I have Graphite working pretty well except for a few things which I'm still trying to fix. this is something I've really been wanting to see from our systems for a while.
The main thing is that my graphs will only display data for max of 24 hour period even if I zoom out more (eg screenshot below is showing a 48hr period). I copied all the configs as per your instructions from the Quick Start guide but when I zoom out I don't see more data.
I'm not sure if the data is actually being collected and just not being displayed or if I don't have the data stored/collected.
Where could I start looking to get more of an idea?
Glad you like it so far and I think I know the problem.
Graphite's storage-schemas.conf file controls the frequency and retention of stored metrics. That file can have many entries and each entry has a regex expression that is compared against the incoming metrics string. The file is processed in order and the first regex that matches will cause the metrics file to be created with those retentions. So having correct entries, in the correct order (especially not having a 'catch all' as the first one), is critical.
As you can see, this is 1min samples for 1 day retention. Maybe you forgot to edit the file and add the strings from the Harvest install guide 1.2.2 section 7.1? Or, maybe you pasted them at the end of the file and not in front of the default catch-all entry?

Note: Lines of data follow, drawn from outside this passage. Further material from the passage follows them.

First-principles data

Crystal; Space group; Case; Theory; Result
Zr2TiS3Se3; Cm, no. 8; two-dimensional crystal, thickness of 2 layers; HSE06+D3; electron affinity 5.3 eV
In7P3As4; R3, no. 146; Te-for-As substitution (Te_As) (site 2 of 2), on 1 of 8 sublattice sites; r²SCAN; "lattice parameter a 11.40 Å; lattice constant c 10.51 Å; mean distance between the dopant and its 4 nearest neighbours 2.895 Å; relative change in volume per atom 3.075 %"
NiAl2 (100) surface; I4/mmm, no. 139; 4.0 Å thick layer; PBEsol; surface formation energy 1.6 J/m2
ZrTiFe2; P4/mmm, no. 123; Nb-for-Ti substitution (Nb_Ti), on 1 of 8 sublattice sites; vdW-DF3-opt2; substitutional energy 0.7 eV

compound & symmetry & system & theory & remark & magnetic moment [Bohr magnetons per atom] & experimental value \\
\hline
MnIr2Ni6 & P-1, triclinic & - & r²SCAN+rVV10 & not the ground state & 0.95 & - \\
Cr3Fe3GeAs2 (10-10) & P-62m, hexagonal & film thickness 15.3 Å & HSE & - & 1.94 & - \\
Ni2Cu4Al (11-20) & R3m, rhombohedral & film thickness 5.1 Å & r²SCAN & - & 0.13 & - \\
CaFeNiAs2 & - & (100) film, about 8 Å thick, with Bi for the outermost As & r²SCAN & - & 0.57 & - \\
Ra2LaOsO6 (110) & Fm-3m, cubic & film thickness 6.1 Å & GGA-PBEsol & not the ground state & 0.30 & - \\
CePdP & P63/mmc, hexagonal & - & GGA-PBEsol & - & 0.31 & - \\
CrMn3Te8 & R-3m, rhombohedral & 2D sheet, 1 ML & rVV10 & - & 0.92 & - \\
Co & Fm-3m & - & r²SCAN & - & 1.85 & saturation moment per atom = 1.7 μB (close-packed cubic) \\
Co5Ni2 & - & (001) film, about 11 Å thick ({210} on the underlying cubic axes), with Ru for the outermost Co & HSE & doubtful: the run may have ended in a false, metastable or unconverged electronic or spin state & 1.69 & - \\
Co2PdNi2 & - & (10-11) film, about 9 Å thick (on the ordered crystal's own axes) & r²SCAN & - & 1.12 & - \\
Ru2Co3Ni2 & Cm & (010) surface, 7.1 Å film & r²SCAN & - & 1.53 & - \\
NbNi8 & - & (100) film, about 11 Å thick ({110} on the underlying cubic axes), with Co for the outermost Ni & DFT-LDA & - & 0.47 & - \\
GdPd2SiGe & Cmcm & - & r²SCAN & - & 1.43 & - \\
UAs2 & P4/nmm & (100) surface, 7.8 Å film & DFT-LDA & - & 0.33 & - \\
CaFe2SiP (100) & I4mm, tetragonal & film thickness 5.8 Å & GGA-PBEsol & - & 0.49 & - \\
CoAsO4 (110) & Imma, orthorhombic & film thickness 4.0 Å & HSE & - & 0.33 & - \\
Simulation summary

Formula  Symmetry  Case  Theory  Remark  Energy of substitution [eV]
ZrSiC2  P3m1  Ta substituting for Zr (site 1 of 2), 1 in 8  r2SCAN  doubtful: it includes the strain energy of another functional's geometry  0.31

barium gallium aluminum telluride (BaGaAlTe$_{4}$) (P4/nbm)
functional: DFT-PBEsol
lowest optical phonon at the zone centre (negative if imaginary): 26.77 cm⁻¹

calcium palladium aluminum germanide (Ca$_{3}$PdAl$_{3}$Ge$_{2}$) (P-62m)
functional: PET-OMAD-S (machine-learned potential)
lowest optical phonon at the zone centre (negative if imaginary): 115.5 cm⁻¹

La$_{2}$Pd$_{2}$Au$_{3}$ intermetallic (C2/m)
functional: DFT-PBEsol
lowest optical phonon at the zone centre (negative if imaginary): 56.36 cm⁻¹

Sc$_{3}$AgIn$_{2}$ intermetallic (P-3m1)
functional: DFT-PBEsol
lowest optical phonon at the zone centre (negative if imaginary): 41.34 cm⁻¹

PtAgCu$_{2}$ intermetallic (I4/mmm)
functional: DFT-PBEsol
lowest optical phonon at the zone centre (negative if imaginary): 114.7 cm⁻¹

indium gallium aluminum antimonide (In$_{2}$GaAl$_{2}$Sb$_{5}$) (I-4m2)
functional: DFT-PBEsol
lowest optical phonon at the zone centre (negative if imaginary): 36.85 cm⁻¹

calcium nickel aluminum silicide (Ca$_{3}$NiAl$_{3}$Si$_{2}$) (P-62m)
functional: PET-OMat-S (machine-learned potential)
lowest optical phonon at the zone centre (negative if imaginary): 153.3 cm⁻¹

Zr3Fe2Ir (P4/mmm)
functional: DFT-PBEsol
lowest optical phonon at the zone centre (negative if imaginary): 67.92 cm⁻¹

SrLa$_{4}$Pt$_{4}$ intermetallic (I4/m)
functional: SevenNet-l3i5 (machine-learned potential)
lowest optical phonon at the zone centre (negative if imaginary): 28.15 cm⁻¹

cesium sodium tantalum sulfide (CsNa$_{2}$TaS$_{4}$) (I-42m)
functional: PET-MAD-S 1.6+D3(BJ) (machine-learned potential)
lowest optical phonon at the zone centre (negative if imaginary): 53.50 cm⁻¹

AuAsTe$_{4}$ (C2/m)
functional: PET-OMat-S (machine-learned potential)
lowest optical phonon at the zone centre (negative if imaginary): 32.96 cm⁻¹

Y$_{2}$IrNi intermetallic (Amm2)
functional: MACE-MPA-0 (machine-learned potential)
lowest optical phonon at the zone centre (negative if imaginary): 98.52 cm⁻¹

tungsten titanium vanadium carbide (WTi$_{2}$VC$_{4}$) (C2/m)
functional: PET-OMAD-S (machine-learned potential)
lowest optical phonon at the zone centre (negative if imaginary): 134.5 cm⁻¹

PdAuIn intermetallic (R-3m)
functional: SevenNet-0 (machine-learned potential)
lowest optical phonon at the zone centre (negative if imaginary): 47.07 cm⁻¹

Fe$_{6}$PdNi$_{5}$ intermetallic (Cmmm)
functional: DFT-PBEsol
lowest optical phonon at the zone centre (negative if imaginary): 136.2 cm⁻¹

hafnium zirconium titanium nitride (Hf$_{2}$ZrTiN$_{4}$) (R-3m)
functional: PET-MAD-S 1.6 (machine-learned potential)
lowest optical phonon at the zone centre (negative if imaginary): 88.37 cm⁻¹

PbCd2ZnSe4 (Cm)
functional: DFT-PBEsol
lowest optical phonon at the zone centre (negative if imaginary): 25.46 cm⁻¹

rubidium sodium cadmium oxide (RbNaCdO$_{2}$) (C2/c)
functional: DFT-PBEsol
lowest optical phonon at the zone centre (negative if imaginary): 30.61 cm⁻¹

RbLiGeF$_{6}$ (P312)
functional: DFT (LDA)
lowest optical phonon at the zone centre (negative if imaginary): 75.09 cm⁻¹

V$_{2}$GeO$_{6}$ (C2/m)
functional: DFT-PBEsol
lowest optical phonon at the zone centre (negative if imaginary): 120.7 cm⁻¹

hafnium niobium telluride (Hf$_{2}$NbTe$_{6}$) (C2/m)
functional: rVV10
lowest optical phonon at the zone centre (negative if imaginary): 45.57 cm⁻¹

ScZr2Zn3 (P4/mmm)
functional: PET-MAD-S 1.6 (machine-learned potential)
lowest optical phonon at the zone centre (negative if imaginary): 89.07 cm⁻¹

Y$_{2}$PdAg intermetallic (P4/mmm)
functional: PET-MAD-S 1.6 (machine-learned potential)
lowest optical phonon at the zone centre (negative if imaginary): 80.61 cm⁻¹

Y2Ir3Ga (P63/mmc)
functional: PET-MAD-S 1.6 (machine-learned potential)
lowest optical phonon at the zone centre (negative if imaginary): 63.08 cm⁻¹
Computed values

monoclinic SnGe<sub>3</sub>Se<sub>3</sub>Te (space group No. 6) | rev-vdW-DF2 | theoretical largest E<sub>g</sub> near the Fermi energy: 0.473 eV | theoretical energy of the lowest unoccupied state relative to the highest occupied state: 0.473 eV
orthorhombic NbTa<sub>3</sub>C<sub>4</sub> (space group No. 65), Cl<sub>C</sub> defect (next to 1 Nb and 5 Ta), 1/16 substitution | DFT (PBE) | DOS within ~0.4 eV of E<sub>F</sub>: 0.356 states/eV per atom
(1 1 1) L12 AlZr<sub>3</sub> surface, d<sub>slab</sub> = 10.0 Å | EAM (force field) | surface energy γ: 1.2 J/m2
(0 1 0) orthorhombic SnCa<sub>2</sub>Ge surface (space group No. 38), d<sub>slab</sub> = 9.3 Å | DFT (r2SCAN) | surface energy γ: 1.0 J/m2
Simulation summary

the gas-phase dissociative ionization e⁻ + PhCN → C7H4N (SMILES N#Cc1[c]cccc1) + H⁺ + 2 e⁻, parent molecule: benzonitrile by PBE0-D3(BJ)//ωB97X-D3(BJ) => 0 K thermochemical threshold energy 18.35 eV
gas-phase dissociative ionization e⁻ + AlMe2(SiH3) → AlMe(SiH3) + CH3⁺ + 2 e⁻ by CCSD(T)//ωB97X-D3(BJ) (remark: not checked against measurements) => 0 K thermochemical threshold energy 13.26 eV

DFT-r2SCAN gives monoclinic Ca2Ge3O8 (C2/m) a highest polar longitudinal frequency of 748 cm-1.

r²SCAN+U and HSE06 predicts that rhombohedral CdCrF6 (R-3) has a highest polar longitudinal frequency of 714 cm-1.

{"formula": "Pd6ZnSi", "sg": "I4/mmm", "case": "(100) surface, 10.1 Å film", "xc": "vdW-DF2", "remark": "doubtful", "density of states within about 0.2 eV of the Fermi energy [states/eV per atom]": 0.550}
{"formula": "TaIrCu₃Ni", "sg": "No. 160", "xc": "LDA", "density of states within about 0.4 eV of the Fermi energy [states/eV per atom]": 0.605}
{"formula": "Ta₂W₃Mo₄", "sg": "No. 164", "xc": "r²SCAN", "E_form [eV per atom]": -0.13}
{"formula": "HfZr7C4N", "sg": "R3m", "xc": "PET-MAD-S 1.6 (machine-learned potential)", "Hill shear modulus [GPa]": 96.49, "Young's modulus E in the Hill approximation [GPa]": 233.7, "frequency of the highest optical mode at Γ in the computed cell [cm-1]": 607.5, "Hf₈C₄N–Zr₈C₄N mixing energy (R-3m endmembers as reference) [meV per atom]": -2.407, "Poisson's ratio (Hill)": 0.211, "longitudinal wave velocity of the polycrystalline aggregate [km s⁻¹]": 6.111}
{"formula": "MgGa₂GeN₄", "sg": "No. 121", "xc": "PBEsol+D3", "remark": "doubtful: it includes the strain energy of another functional's geometry", "E_form [eV per atom]": -0.83}
{"formula": "Sc₂ZrAl₆", "sg": "No. 191", "case": "(10-10) surface plane, 19.9 Å film", "xc": "GGA-PBEsol", "surface energy per unit area [J/m2]": 1.40}
{"formula": "Rh₂Pt₃", "sg": "No. 139", "case": "(110) surface plane, 7.7 Å film", "xc": "LDA", "density of states within about 0.2 eV of the Fermi energy [states/eV per atom]": 1.696}
{"formula": "Co3Ga2Al", "sg": "P4/mmm", "case": "neutral Co vacancy (next to 4 Al and 4 Ga), 24-atom cell", "xc": "GGA-PBEsol", "average outward relaxation of the first-neighbor shell around the defect [Å]": -0.062, "largest host-atom relaxation distance [Å]": 0.075}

Calculated properties

CHGNet 0.3.0+D3(BJ) (machine-learned potential) run on C10H2I2O2S2 (No. 14) finished: lowest optical-branch frequency at the BZ center (negative for an imaginary mode) = -74.28 cm⁻¹
LAK run on Sc2TiIn (No. 123), lattice parameters set to Sc2ZrIn values finished: density of electronic states g(E) within roughly 0.2 eV on either side of the Fermi level = 1.164 states/eV per atom, mean carrier speed at the Fermi energy = 2.847 10⁵ m/s
HSE06 hybrid DFT run on HfTiAsSb (P3m1), P3m1 order with 25% unlike pairs (remark: doubtful: it includes the strain energy of another functional's geometry) finished: E_f = -0.8 eV atom⁻¹
PBEsol+D3(BJ) run on AlGaSnBi2 (No. 131) finished: density of electronic states g(E) within roughly 0.4 eV on either side of the Fermi level = 0.500 states/eV per atom
HSE06+D3(BJ) run on alpha-Bi2SeO5 (Aem2) finished: theoretical band-gap energy = 4.1 eV
DFT (PBEsol) run on Ba3CaSn2O9 (No. 164) finished: density of electronic states g(E) within roughly 0.4 eV on either side of the Fermi level = 0.815 states/eV per atom
HSE06 hybrid DFT run on Al4GeO4 (No. 36) finished: theoretical band-gap energy = 3.5 eV
HISS run on C18H10O4 (P-1) (remark: doubtful) finished: hole conductivity effective mass (directional harmonic mean) = 0.835 mₑ
DFT (PBEsol) run on Cs2SnBr4I2 (No. 139) finished: E_f = -1.3 eV atom⁻¹
HSE06 hybrid DFT run on Rh4BiP3S4 (P1), P1 order with 42% unlike pairs finished: atomic volume = 16 Å3/atom
r2SCAN meta-GGA run on ordered FrNa0.5Li0.5Se (No. 115), -1.5% strain applied along the [100] axis finished: theoretical band-gap energy = 2.4 eV
DFT (PBEsol) run on Co4Ga3Pb (No. 166) finished: lowest optical-branch frequency at the BZ center (negative for an imaginary mode) = 97.24 cm⁻¹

Computed values

pristine surface of amorphous InGaZnO4, O atom (bonded to C and Al, and to Zn of the surface) of intact adsorbed AlMe2(OiPr), surface coverage 0.86 nm⁻²
functional: HSE06 ΔSCF on r2SCAN+rVV10 geometries
remark: not checked against measurements; one small patch, and a learned potential made the glass
shift in oxygen 1s binding energy from that of oxygen bonded to carbon and aluminum in dimethylaluminium isopropoxide vapour: 0.55 eV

First-principles data

BeNi2BaGe [Pnma] by r2SCAN+rVV10 → ΔH_f -0.30 eV atom⁻¹
GaLuI [P-3m1] by r2SCAN+rVV10 → ΔH_f -1.09 eV atom⁻¹
ZnK2I4 [P21/m] by r2SCAN+rVV10 → ΔH_f -1.26 eV atom⁻¹
LaTiBO5 [P31] by DFT-r2SCAN → ΔH_f -3.28 eV atom⁻¹
NbAlRb2O5 [P-6m2] by DFT-r2SCAN → ΔH_f -2.71 eV atom⁻¹
SnAgSe2 [R-3m] by r2SCAN+rVV10 → ΔH_f -0.36 eV atom⁻¹ [lab value: SnAgSe2 (Fm-3m): formation enthalpy = -124.9 kJ/mol (298 K, saturated solid solution based on SnAgSe2, extrapolated from 210-310 C, galvanic cell EMF)]
CuCl [I41/a] by DFT-r2SCAN → ΔH_f -0.54 eV atom⁻¹ [lab value: CuCl (F-43m): formation enthalpy = -32.5 kcal/mol, or -0.705 eV/atom (298 K)]
Zr4Hf5C [P63/mmc] by DFT-r2SCAN → ΔH_f -0.16 eV atom⁻¹
Cs2SbBr6 [Fm-3m] by DFT-r2SCAN → ΔH_f -1.32 eV atom⁻¹ [lab value: Cs2SbBr6 (I41/amd): formation enthalpy = -268.3 kcal/mol (298 K)]
HfKAsTe [R3m] by DFT-PBE → ΔH_f -0.88 eV atom⁻¹
columbite Nb2NiO6 by r2SCAN+U → ΔH_f -2.65 eV atom⁻¹
TiZnLi2O4 [I-4] by DFT-HSE06 → ΔH_f -2.42 eV atom⁻¹
VTi2BN2 [Cmcm], no spin by DFT-PBE → ΔH_f -1.43 eV atom⁻¹
Tl3SbTeSe2 [Cm] by r2SCAN+rVV10 → ΔH_f -0.35 eV atom⁻¹
CaMn2F6 [P-3m1] by r2SCAN+U → ΔH_f -3.36 eV atom⁻¹
Cs2In2IBr5 [I4] by r2SCAN+rVV10 → ΔH_f -1.36 eV atom⁻¹
BeH5B [I212121] by DFT-r2SCAN → ΔH_f -0.10 eV atom⁻¹
TiNaCsO3 [Cmcm] by DFT-HSE06 → ΔH_f -2.49 eV atom⁻¹
Pt3CuO6 [Cmmm] by r2SCAN+rVV10 → ΔH_f -0.69 eV atom⁻¹
Lu2YZrN4 [P4/mmm] by DFT-r2SCAN → ΔH_f -2.01 eV atom⁻¹
Mn3Na2F12 [R-3] by r2SCAN+U → ΔH_f -2.79 eV atom⁻¹
AlI2Br [C2/m] by r2SCAN+D4 → ΔH_f -0.90 eV atom⁻¹
Be5Ni5P [R3m] by DFT-r2SCAN → ΔH_f -0.35 eV atom⁻¹
FeCsSe2 [C2/m] by r2SCAN+rVV10 → ΔH_f -0.98 eV atom⁻¹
Simulation summary

Calculations on LiIn₂Sn (space group Fm3̄m) with BLYP yield a volume per atom of 28.6 Å3/atom.
Calculations on SnGePb6 (space group P-42m) (+1.5% biaxial strain in the (001) plane, other dimensions held) with PBE yield a D(E) averaged from about 0.2 eV below to about 0.2 eV above E_F of 0.301 states/eV per atom, a strain energy E_s of 3.416 meV/atom and an average of the two in-plane principal stresses (tension taken as positive) of 0.842 GPa.
Calculations on Ta3Nb3C4 (space group P3m1) (on the lattice of Hf3Nb3C4) with r2SCAN (remark: doubtful: the average over energy may be far from the value at the Fermi level itself, and can even change the other way) yield a D(E) averaged from about 0.2 eV below to about 0.2 eV above E_F of 0.613 states/eV per atom.
With HSE06@PBE, we obtain for InGa2PAs2 (space group Imm2) (-2% biaxial strain in the (001) plane) a calculated direct band gap of 1.145 eV.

Simulation summary

compound	symmetry	theory	remark	excess enthalpy over a mechanical mixture of I-42m In4AsSb3 and I-42m Al4AsSb3 [meV per atom]
Al2In2AsSb3	C2	rSCAN	doubtful: it includes the strain energy of another functional's geometry	0.667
DFT results

## monoclinic hafnium oxide [P2_1/c], substitutional S on the O site neighboring Li at an interstitial site
PBE0 results
remark: some electrons of S_O–Li_i(0) may be the host's own; a level of S_O–Li_i may be missing
binding energy of the complex (S_O^0 + Li_i^0 -> (S_O–Li_i)^0, energy cost of separating the pair): 0.27 eV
Calculated properties

* BiZnZr (I4/mmm): PBEsol calculated VBM–CBM gap 0.00 eV
* HgRh₂Nb (I4/mmm), ε_biax = +2% in the (001) plane, all other strains zero: r2SCAN lowest zone-center optical phonon frequency (negative if imaginary) 73.39 1/cm
* Al₈N₅P₃ (P3m1): BEEF-vdW ΔH_f -0.83 eV atom⁻¹
* BaBO3 (P1), at 3 GPa: PBEsol lowest zone-center optical phonon frequency (negative if imaginary) 59.61 1/cm, mean clamped-ion dielectric constant 3.179, n_avg (long-wavelength limit, mean over directions) 1.783
* molybdenum dinitride (MoN₂) (P6̄m2), +2.25% equibiaxial strain in (0001): LDA strain energy 18.67 meV atom⁻¹, mean in-plane stress σ_∥ (positive = tensile) 14.31 GPa
* CuIrLa₂C (P4/mmm): PBEsol single-crystal elastic constant C33 397.4 GPa, single-crystal elastic constant C44 21.68 GPa, polarization-averaged intraband plasma energy 4.151 eV, ħω_p,ab 3.889 eV, unscreened plasma frequency along c 4.630 eV, ρ × λ (directional average) 17.27 10⁻¹⁶ Ω m²
* MgSr₅O₆ (C2/m): PBEsol K_0 97 GPa
* Ga₆N₂Sb₃As (P1): PBEsol average distance from Sb to its 4 nearest neighbors 2.616 Å
* InSc₂Ag (P4/mmm): HSE06 (remark: doubtful) mean Fermi velocity ⟨v_F⟩ 5.033 10⁵ m/s
* PtK₂S₂ (Cmc2₁): GW (G0W0@HSE06) calculated minimum direct band gap 3.674 eV
* SnZnRhRu (F4̄3m): HISS calculated VBM–CBM gap 0.00 eV
* TlNa₂PBr₆ (R3̄): r2SCAN (remark: doubtful) CBM effective mass 0.61 m₀
* CuLaSi₂ (R3̄m): PET-OMAD-S (machine-learned potential) cell volume per atom 18.4 Å³/atom
* Al2P (C2/m): PBEsol lattice parameter a 5.535 Å, cell length b 3.191 Å, unit-cell parameter c 11.21 Å, mass density 2.849 g/cm³, average nearest-neighbor distance 2.553 Å, average distance from Al to its 6 nearest neighbors 2.719 Å
* AlGa₃N₃Sb (Cm), lattice parameters set to In₃AlN₃Sb values: HSE06 (remark: doubtful) calculated minimum direct band gap 0.481 eV
* Zr2Ti3MoC6 (P4/mmm): HSE06 cell volume per atom 11.0 Å³/atom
First-principles data

* gas-phase ion-pair formation e⁻ + SiMe4 → SiMe3⁺ + CH3⁻ + e⁻: ωB97M-V//ωB97X-D3(BJ) (remark: not checked against measurements) minimum energy thermochemically required for the reaction at 0 K 10.02 eV
* a-SiO2 with a surface OH coverage of 4.1 per nm², reaction Si(nBu)(OH)3 → C4H11O3Si* + H* (by O-H scission, opening one of the surface's Si-O bonds; Si(nBu)(OH)3 = butyltrihydroxysilane), 1.45 nm² supercell, gas pressure 10 Pa: transition-state theory on rev-vdW-DF2//r2SCAN+rVV10 (remark: this method missed its lab check on sticking probabilities; one patch of a glass that a learned potential made; the product can fall back, so it assumes a further step that takes 1 s; the slab has a lower form) common logarithm of the net per-site reaction rate in s⁻¹ at 150 °C, competition from other reactions ignored 0.4, common logarithm of the net per-site reaction rate in s⁻¹ at 250 °C, competition from other reactions ignored -2.5, common logarithm of the net per-site reaction rate in s⁻¹ at 350 °C, competition from other reactions ignored -4.6, common logarithm of the net per-site reaction rate in s⁻¹ at 450 °C, competition from other reactions ignored -6.2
Calculated properties

crystal; symmetry; case; functional; remark; result
Ru; P63/mmc, #194; cadmium on a ruthenium site at an I2-type (0001) stacking fault; r2SCAN; "not checked against measurements; the reference site may not be converged"; segregation energy at the site closest to the fault plane (negative = bound) -0.794 eV
the gas-phase dissociative electron attachment e⁻ + MoOCl(NEt2) → MoO(NEt2)⁻ + Cl; -; -; PBE0-D3(BJ)//ωB97X-D3(BJ); "not checked against measurements; a ground state's spin is unsure"; thermochemical reaction threshold ΔE(0 K) 3.82 eV
substitutional nitrogen impurity (N_O) in low-density (5.24 g cm⁻³) amorphous InGaZnO4; -; at an O site originally bonded to Ga at 1.81 Å, Ga at 1.86 Å, Zn at 2.00 Å, Fermi level at the conduction band minimum, against ½N2 and ½O2; r2SCAN; "a learned potential made the glass; not checked against measurements, and a related check on crystals missed; one site in one model; in a larger cell the conduction band may take its electrons"; defect formation energy E^f[X^q] for q = -1 4.54 eV
an extra Na atom in organosilicate glass (SiCOH) with one methyl group to each Si; -; charge 0, mean over cells' lowest sites; r2SCAN+rVV10 on r2SCAN geometries; "not checked against measurements; the glass is a bond-switching model"; "E_sol vs. bulk Na 0.79 eV; incorporation energy relative to an isolated Na atom -0.34 eV"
formula & system & functional & remark & result \\
\hline
atomic oxygen occupying a subsurface interstice of the stepped Ru(10-15) facet & 1.0 O atoms/nm², most stable site up to 2.15 Å deep & rev-vdW-DF2 & - & height of O above the clean surface's top atoms -1.27 Å; distance from O to the nearest Ru 1.94 Å; Bader charge of O -0.94 e \\
polar orthorhombic ZrO$_2$ & Au$_\text{Zr}$ center & DFT (r2SCAN) & the spin is unsure & local moment on the Au atom (charge -2, in its PAW sphere) 0.52 μB \\
gas-phase SiH$_4$ activation by W(CO)$_5$ through oxidative addition to yield WH(SiH$_3$)(CO)$_5$ & - & ωB97X-D3(BJ) & the bond is only partly broken in the product & reaction entropy at 298 K and 1 bar -124.7 J/(mol K); zero-point contribution to the reaction enthalpy 6.9 kJ/mol \\
reaction Al(CH3)3* → Al(CH3)2* + CH3* on Al/Ni-terminated NiAl(110) precovered with 1.2 iPr-amd per nm² & 1.64 nm² cell, iPr-amd: N,N'-diisopropylacetamidinate & harmonic transition-state theory on optB88-vdW//rev-vdW-DF2 & the same calculation in rev-vdW-DF2 missed its lab check on clean surfaces' barriers; the saddle has no imaginary mode on a rigid slab; may be too fast, as any rise to the separated fragments isn't counted & log10 of the forward rate constant in s⁻¹ (200 °C) 9.9; log10 of the forward rate constant in s⁻¹ (300 °C) 10.4; log10 of the forward rate constant in s⁻¹ (400 °C) 10.8; log10 of the reaction probability per collision from the gas (300 °C, if the layer doesn't block it) -3.2 \\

If this is the case, fix up the file and then future metrics will be created with the correct settings which look like this:
You were right, I had the [default_1min_for_1day] section at the top of the storage-schemas.conf file still. I removed it and added the entry from that other site (that had a year retention - just going to use that for now) to the bottom of the file after the [netapp.*] sections
I removed the old whisper/netapp folder and then restarted the carbon-cache agent. So that should hopefully do it.
I'll check on it tomorrow (is 10pm here now so I better call it a day) to see if things are graphing as I expect. I'll probably need to add some more disk to my server too as the whisper/netapp folder seem to be growing decently; this was only a test install anyway so I can do that easily.
I have a few other small things I'm struggling with, I'm assuming posting to the discussions here is the best way to ask (and hopefully) get them resolved.
Oh ... ah yes - Graphite is fantastic, this has been something I've been looking for since we put in CDOTA and haven't found anything that could do it like I wanted. Now is just a matter of interpreting the results to sort out some of out storage "issues".
You can always check if the files are the retention you want by looking in the create log (/opt/graphite/storage/log/carbon-cache/carbon-cache-a/creates.log), or you can use the whisper utility whisper-info.py, which should be installed with Graphite.
So in that you see each 'archive' including how many seconds per point and number of points to save. You also see immediately how much space each is consuming.
For your space utilization the big space grab occurs during initial discovery of everything since the files are populated out for their full filesize. If you have it on NetApp storage though the zero's it fills at create time are detected and you only consume storage on the array as it's actually filled with real metric data. Note you do need dedupe enabled on the vol (but no necessarily a scheduled job) for zero detection to work.
Good luck and indeed if you have more questions post 'em in the communities!
Cheers, Chris Madden
Storage Architect, NetApp EMEA (and author of Harvest)
I had the same issue. Looking back at the install doc it doesn't say to remove the default retention of 1d. Although I change the config file based on section 7 of the install document everything was getting caught by the default retention. This post help me figure it out. Thanks for the help, NetApp Harvest is great!
After making the changes you suggested, I think I may have accidentally messed up something with the configuration. Harvest is no longer collecting any day since I made the changes. See the screenshot below.
If data isn't being displayed either there is a problem collecting and sending it (Harvest), receiving and storing it (Graphite), or displaying it (Grafana). My guess is it's one of the 1st two.
I would check the logfiles from Harvest and Graphite for more. The logfiles for Harvest are in /opt/netapp-harvest/log/<poller>.log, and the ones for Graphite carbon vary a bit depending on the OS and installation method used, but I have these doc'd the locations in the Graphite and Grafana Quick start guide.
I'd also make sure Harvest is running, because that could be the most basic reason you have no data (/opt/netapp-harvest/netapp-manager -status, and then with -start option to start them if not running).
If this isn't enough please open a new communities thread with the errors you find in the logfiles.
Hi Chris, i maded the change to the database and it stopped displaying my graphs in Grafana, I have checked all poller for errors and even removed the .wsp. I resrtated server and conform i had no errors, and still nothing. Here is what I did exactly. I ran the set of commands you illustrated below.
After that it stopped reporting to grafana but is definitely pulling data. not sure how to open a different thread as you mentioned to someone in this thread, but we both definitely got he sameoutcome.